Each of us operates with both a personal and a professional code. We add or layer additional social and legal codes on top of that. It is not a simple process to merge the four. The first thing is what we are building, there is the broad concept of IT Architects Standards. The way IT Architects act and operate within the IT environment.

The four parts that comprise a set of standards are detailed in the graphic. Best practices become guidance. Guidance become working standards and finally you have program or professional standards. This is not linear growth. Many things stop as best practices and never progress. Some things age out of program standards and never return. All of these are the balancing act that create professional standards.

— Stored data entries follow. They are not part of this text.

First-principles data

tetragonal CaMgW2O8 (I-4); r²SCAN; density: 6.456 g/cc; mean nearest-neighbour distance: 1.894 Å; cell length a: 5.124 Å; lattice constant c: 10.97 Å; average bond length from Ca to its 8 closest atoms: 2.399 Å; average bond length from Mg to its 8 closest atoms: 2.316 Å
barium vanadium sulfide, (110)-cut slab, ~11 Å thick, outermost S replaced by Te; vdW-DF-cx; DOS within ~0.2 eV of E_F: 0.606 states/eV per atom; degree of spin polarisation around E_F: 71.36 %; maximum atom-resolved spin moment: 0.544 Bohr magnetons
chalcopyrite AgGaSe2 (I-42d), Zr substituting for Ag, 1 in 8; DFT-LDA (remark: doubtful: the moment doesn't fit the electron count, so bands are partly filled on this k-mesh); total magnetization of the cell: 1.76 Bohr magnetons; maximum atom-resolved spin moment: 1.030 Bohr magnetons
monoclinic TaWS3Se (Pm), freestanding sheet, number of layers: 3; r²SCAN; DOS within ~0.2 eV of E_F: 0.353 states/eV per atom
orthorhombic NiSnSb(100) (Pmn21), t_film = 10.3 Å; HSE; work function: 4.43 eV
tetragonal Rb5CoTeO2 (P4/mmm), neutral rubidium vacancy (10-fold site), calculated in a cell of 36 atoms; DD-r2SCANH (remark: doubtful: the cell's symmetry or starting geometry may have kept it from a lower structure); theoretical largest spacing between adjacent energy levels near the Fermi level: 0.972 eV; maximum atom-resolved spin moment: 2.252 Bohr magnetons
tetragonal Hf5Pt3 (I4/mcm); GGA-PBEsol; DOS within ~0.4 eV of E_F: 1.056 states/eV per atom
RbKAgP (P21/m); mTASK; theoretical largest spacing between adjacent energy levels near the Fermi level: 2.309 eV; theoretical occupied-unoccupied gap: 2.309 eV
monoclinic Cd2HgSe3 (P21), neutral mercury vacancy, 24-site supercell, all Δμ = 0 relative to the elemental phases; r2SCAN+D3(BJ)-ATM (remark: doubtful: it includes the strain energy of another functional's geometry); defect formation energy: 2.71 eV
triclinic Au13Cu2 (P-1); r2SCAN+SOC (remark: doubtful); DOS within ~0.4 eV of E_F: 0.261 states/eV per atom
monoclinic Ta7NbN6 (C2/m); r²SCAN; volume: 11.8 Å3/atom
orthorhombic BaAgSi (Immm), neutral silicon-on-silver antisite defect, 24-site supercell, all Δμ = 0 relative to the elemental phases; r²SCAN; defect formation energy: -0.47 eV
V3Cr3W2 (R-3m); mBEEF (remark: doubtful: it includes the strain energy of another functional's geometry); heat of formation: 0.05 eV per atom
monoclinic Ag8In3(110) (C2/m), t_film = 3.7 Å; HSE; work function: 4.06 eV
orthorhombic In2Al(010) (Fddd), t_film = 9.7 Å; GGA-PBEsol (remark: doubtful); DOS within ~0.2 eV of E_F: 0.402 states/eV per atom
tetragonal Au2AgIn2Sn (P-4m2), neutral tin-on-silver antisite defect, calculated in a cell of 24 atoms; optB88-vdW (remark: doubtful); DOS within ~0.4 eV of E_F: 0.328 states/eV per atom
K2PbSn2Se4 (C2/m), Ge substituting for Sn, 1 in 12; BLYP+D3 (remark: doubtful: it includes the strain energy of another functional's geometry); substitution energy E_sub: 0.32 eV
NaAsS2 (C2/c), (001) surface, 8.2 Å film; rSCAN; ionisation energy: 5.17 eV
NiCuC4N4, sheet; r²SCAN; maximum atom-resolved spin moment: 0.669 Bohr magnetons
orthorhombic Cu2GeSeTe2 (Imm2); r²SCAN; volume: 25.0 Å3/atom
La3Cu2BiO8 (P4mm), Li substituting for Cu (site 1 of 2), 1 in 4; GGA-PBEsol (remark: doubtful: the average over energy may be far from the value at the Fermi level itself, and can even change the other way); DOS within ~0.4 eV of E_F: 0.244 states/eV per atom
triclinic Mn3Al2Si3 (P-1), antimony dopant on a silicon site (next to 1 Al and 6 Mn), 1/12 substitution; r2SCAN+rVV10 (remark: doubtful); total magnetization of the cell: 10.98 Bohr magnetons
monoclinic HfMoSb4 (Cm); BEEF-vdW; theoretical occupied-unoccupied gap: 0.000 eV
orthorhombic NdPt (Cmcm); HSE; DOS within ~0.2 eV of E_F: 0.598 states/eV per atom; degree of spin polarisation around E_F: 11.75 %; maximum atom-resolved spin moment: 3.052 Bohr magnetons [measured: ordered moment = 2.34 μB (polycrystal, for Nd, 4.2 K, neutron diffraction)]
monoclinic Ge5Si3C6 (Cm), aluminum dopant on a silicon site (site 3 of 3), 1/9 substitution; HSE; DOS within ~0.4 eV of E_F: 0.108 states/eV per atom
orthorhombic Sr2PdNiAs4 (Amm2); SevenNet-l3i5 (machine-learned potential); bulk modulus: 70 GPa
trigonal Ta3Nb4CN6 (P3m1); HSE; elastic stiffness constant C33: 886.6 GPa; elastic stiffness constant C44: 223.5 GPa; Poisson's ratio (Voigt–Reuss–Hill average): 0.211
Ta3O7F (Cmmm), (010) surface, 16.0 Å film; EV93; theoretical band gap E_g: 2.63 eV
CaYPd4Al2 (P-6m2); GGA-PBEsol (remark: without LO-TO splitting); ω_max(Γ): 295 cm⁻¹
tetragonal ScTiAg4 (P4/mmm); GGA-PBEsol (remark: without LO-TO splitting); ω_max(Γ): 233 cm⁻¹
triclinic BaAg2SnTe2SSe (P1); MACE-MPA-0 (machine-learned potential); Debye temperature from elastic wave velocities: 135.8 K
trigonal TiTa3Nb2C3 (P3m1), neutral carbon vacancy (site 3 of 3), 36-site supercell, all Δμ = 0 relative to the elemental phases; r2SCAN+D3(BJ)-ATM; defect formation energy: 2.90 eV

Some of the code of ethics I have been working on really fit in the Best Practices area. They fit in that area between personal and professional ethics and standards. I act this way. IT Architects act this way. I am an IT architect therefore I act this way. Simple.

Reality though is that there can be gaps between personal standards and professional standards. You always hope that the persons personal standards are much higher. We don’t aspire to be seen as IT Architects we aspire to seen as human beings that are IT Architects. So how do you fill the gap?

That is a topic for a later blog – making standards (and ethics) actionable. For now we are discussing the gap. The easy gap to plug is the delta between personal and social standards and ethics. Yes we all prefer honesty. In all forms at all times but when someone doesn’t look good, we don’t tell them “oh my god you look awful.” Even though our personal standards focus on honesty, our social standards may include a few small moments of dishonesty.